Digital and Analogue
As the pictures and videos show, the Hyperscreen combines digital and analogue elements. The information presented to front-seat occupants typically appears in a classic layout even though everything is electronic.
For example, speed and other driving data are shown in the form of gauges, while the HVAC system relies on digital controls with haptic feedback but a traditional look.
Through surveys among users of the current MBUX infotainment system, Mercedes-Benz designers confirmed that the most commonly used functions are navigation, radio/media, and phone. Consequently, the Hyperscreen offers quick and direct access to these functions—no menus and sub-menus or even voice commands. What’s more, the front passenger can control the infotainment system via the screen that’s in front of them, much like the driver does with the centre screen. Both displays use OLED technology.

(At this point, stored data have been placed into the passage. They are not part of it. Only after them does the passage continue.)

Calculated properties

Fr2NbSeCl5 [I4mm], +3% uniaxial strain along [001]
functional: r²SCAN
remark: without LO-TO splitting
ω$_{max}$(Γ): 337 1/cm

YBO3 [P21/m]
functional: PBEsol
remark: without LO-TO splitting
ω$_{max}$(Γ): 1302 1/cm

SnO2 [P21/c]
functional: HSE06
remark: without LO-TO splitting
ω$_{max}$(Γ): 707 1/cm
measured: SnO2 (rutile, P42/mnm): highest zone-centre phonon 776 cm⁻¹ (single crystal, B2g, Raman)

Ag2Sb [Fm-3m]
functional: HSE06
remark: without LO-TO splitting
ω$_{max}$(Γ): 132 1/cm

cubic AgBC$_{4}$N$_{4}$ (silver tetracyanoborate) [P$\bar{4}$3m], under uniaxial strain of +0.75% in the [111] direction
functional: r²SCAN
remark: without LO-TO splitting
ω$_{max}$(Γ): 2323 1/cm

trigonal CsHgInBr$_{6}$ [P312]
functional: r²SCAN+D3(BJ)-ATM
remark: without LO-TO splitting
ω$_{max}$(Γ): 184 1/cm

trigonal CdZn$_{3}$Se$_{3}$Te [P3m1]
functional: WC
remark: without LO-TO splitting
ω$_{max}$(Γ): 242 1/cm

tetragonal CdO (cadmium oxide) [I4/m], under uniaxial strain of +3.6% in the [100] direction
functional: r²SCAN
remark: without LO-TO splitting
ω$_{max}$(Γ): 552 1/cm
measured: unstrained CdO (rocksalt, Fm-3m): highest zone-centre phonon 262 cm⁻¹ (infrared measurements)

K4SeSO6 [P3m1], -1% biaxial strain in the (0001) plane
functional: r²SCAN+D3(BJ)
remark: without LO-TO splitting
ω$_{max}$(Γ): 974 1/cm

KScIn2Br6 [R3]
functional: HSE06
remark: without LO-TO splitting
ω$_{max}$(Γ): 226 1/cm

orthorhombic NbGa [Cmcm]
functional: HSEsol
remark: without LO-TO splitting
ω$_{max}$(Γ): 312 1/cm

trigonal SrYZn$_{2}$Ga$_{2}$ [P$\bar{3}$m1]
functional: HSE06
remark: without LO-TO splitting
ω$_{max}$(Γ): 204 1/cm

tetragonal TaW$_{5}$Ti$_{2}$ [I4/mmm]
functional: PET-OMat-S (machine-learned potential)
remark: without LO-TO splitting
ω$_{max}$(Γ): 270 1/cm

ScPdNi4 [F-43m]
functional: PBEsol
remark: without LO-TO splitting
ω$_{max}$(Γ): 379 1/cm

tetragonal Al$_{2}$AsSb [P$\bar{4}$m2], (001) plane strained biaxially by +1.2%
functional: r²SCAN
remark: without LO-TO splitting
ω$_{max}$(Γ): 357 1/cm

tetragonal Sb$_{4}$AlNAs$_{4}$ [I$\bar{4}$], under uniaxial strain of -0.5% in the [110] direction
functional: PBEsol
remark: without LO-TO splitting
ω$_{max}$(Γ): 382 1/cm

Cs3Rb5Se4 [Pm], on the lattice of Cs3Rb5Te4
functional: PET-OMAD-S (machine-learned potential)
remark: without LO-TO splitting
ω$_{max}$(Γ): 100 1/cm

B3 zinc oxide, under uniaxial strain of -2.4% in the [001] direction
functional: HSE06
remark: without LO-TO splitting
ω$_{max}$(Γ): 395 1/cm
measured: unstrained ZnO (P63mc): highest zone-centre phonon 551.7 cm⁻¹ (single crystal, 10 K, inelastic neutron scattering)

rhombohedral HfSi$_{3}$CGe$_{3}$ [R3m]
functional: GFN1-xTB (tight binding)
remark: without LO-TO splitting
ω$_{max}$(Γ): 860 1/cm

tetragonal RuAl$_{2}$ [I4/mmm]
functional: PBEsol
remark: without LO-TO splitting
ω$_{max}$(Γ): 447 1/cm

rhombohedral V$_{2}$GaC [R3m]
functional: PBEsol
remark: without LO-TO splitting
ω$_{max}$(Γ): 723 1/cm

monoclinic Cu$_{4}$AlGaS$_{6}$ [Cm], (001) plane strained biaxially by +1.2%
functional: PBEsol
remark: without LO-TO splitting
ω$_{max}$(Γ): 428 1/cm

PbSiO3 [Pm-3m], -4.5% biaxial strain in the (001) plane, other dimensions held
functional: PBEsol
remark: without LO-TO splitting
ω$_{max}$(Γ): 741 1/cm

orthorhombic CaAuLi [Imm2], at p = 3 GPa
functional: PBEsol
remark: without LO-TO splitting
ω$_{max}$(Γ): 397 1/cm

tetragonal Sr$_{2}$MnO$_{2}$F$_{2}$ [I4/mmm], using the Sr$_{2}$CuO$_{2}$F$_{2}$ cell parameters
functional: PBEsol
remark: without LO-TO splitting
ω$_{max}$(Γ): 454 1/cm

tetragonal CuIn$_{3}$As$_{2}$S$_{2}$ [P$\bar{4}$m2], using the CuIn$_{3}$P$_{2}$S$_{2}$ cell parameters
functional: PBEsol
remark: without LO-TO splitting
ω$_{max}$(Γ): 314 1/cm

Heusler TiFe$_{2}$Sn
functional: SevenNet-l3i5 (machine-learned potential)
remark: without LO-TO splitting
ω$_{max}$(Γ): 218 1/cm

orthorhombic bismuth sulfide, under uniaxial strain of -0.8% in the [001] direction
functional: r²SCAN+D3(BJ)
remark: without LO-TO splitting
ω$_{max}$(Γ): 306 1/cm

In2B3Sb5 [R3m]
functional: PBEsol
remark: without LO-TO splitting
ω$_{max}$(Γ): 577 1/cm

tetragonal NaBaTeF [P4/nmm]
functional: N12
remark: without LO-TO splitting
ω$_{max}$(Γ): 253 1/cm

hexagonal Sc$_{3}$PdAl$_{3}$Si$_{2}$ [P$\bar{6}$2m]
functional: MACE-MPA-0 (machine-learned potential)
remark: without LO-TO splitting
ω$_{max}$(Γ): 320 1/cm

Mn2InP2 [Cmmm]
functional: PBEsol
remark: not the ground state; without LO-TO splitting
ω$_{max}$(Γ): 348 1/cm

Artificial Intelligence With Predictive Capability
Blessed with artificial intelligence, the Hyperscreen learns how users interact with the various functions and features. After a while, it can predict the needs and intentions of the driver and front passenger.
Let’s say you have a habit of calling your mother or colleague at a particular time during the day. The system will recognize this and automatically display the contact info the next time you’re about to make a call. If someone other than you happens to be behind the wheel, the system won’t make the suggestion.
Now, imagine making regular use of the hot stone massage function in winter. With the Hyperscreen, the system will invite you to activate the function anytime temperatures get cold. Same thing with the heated steering wheel and armrests.
Here’s another scenario: you decide to lift the front end of the car through the adaptive suspension to prevent damage upon entering a slanted driveway. The system will memorize this using the GPS location and remind you to lift the front every time you return to that particular spot.
You like numbers? Mercedes’ Hyperscreen is 56 inches wide and curved to fit the contours of the cabin using a heating process at a temperature of 650 degrees Celsius.
Powered by the latest and most advanced version of the MBUX system to date, it will debut in the new 2022 Mercedes-Benz EQS sedan, which is based on the 469-horsepower Vision EQS concept introduced at the 2019 Frankfurt Auto Show. Expect the production model to deliver similar performance.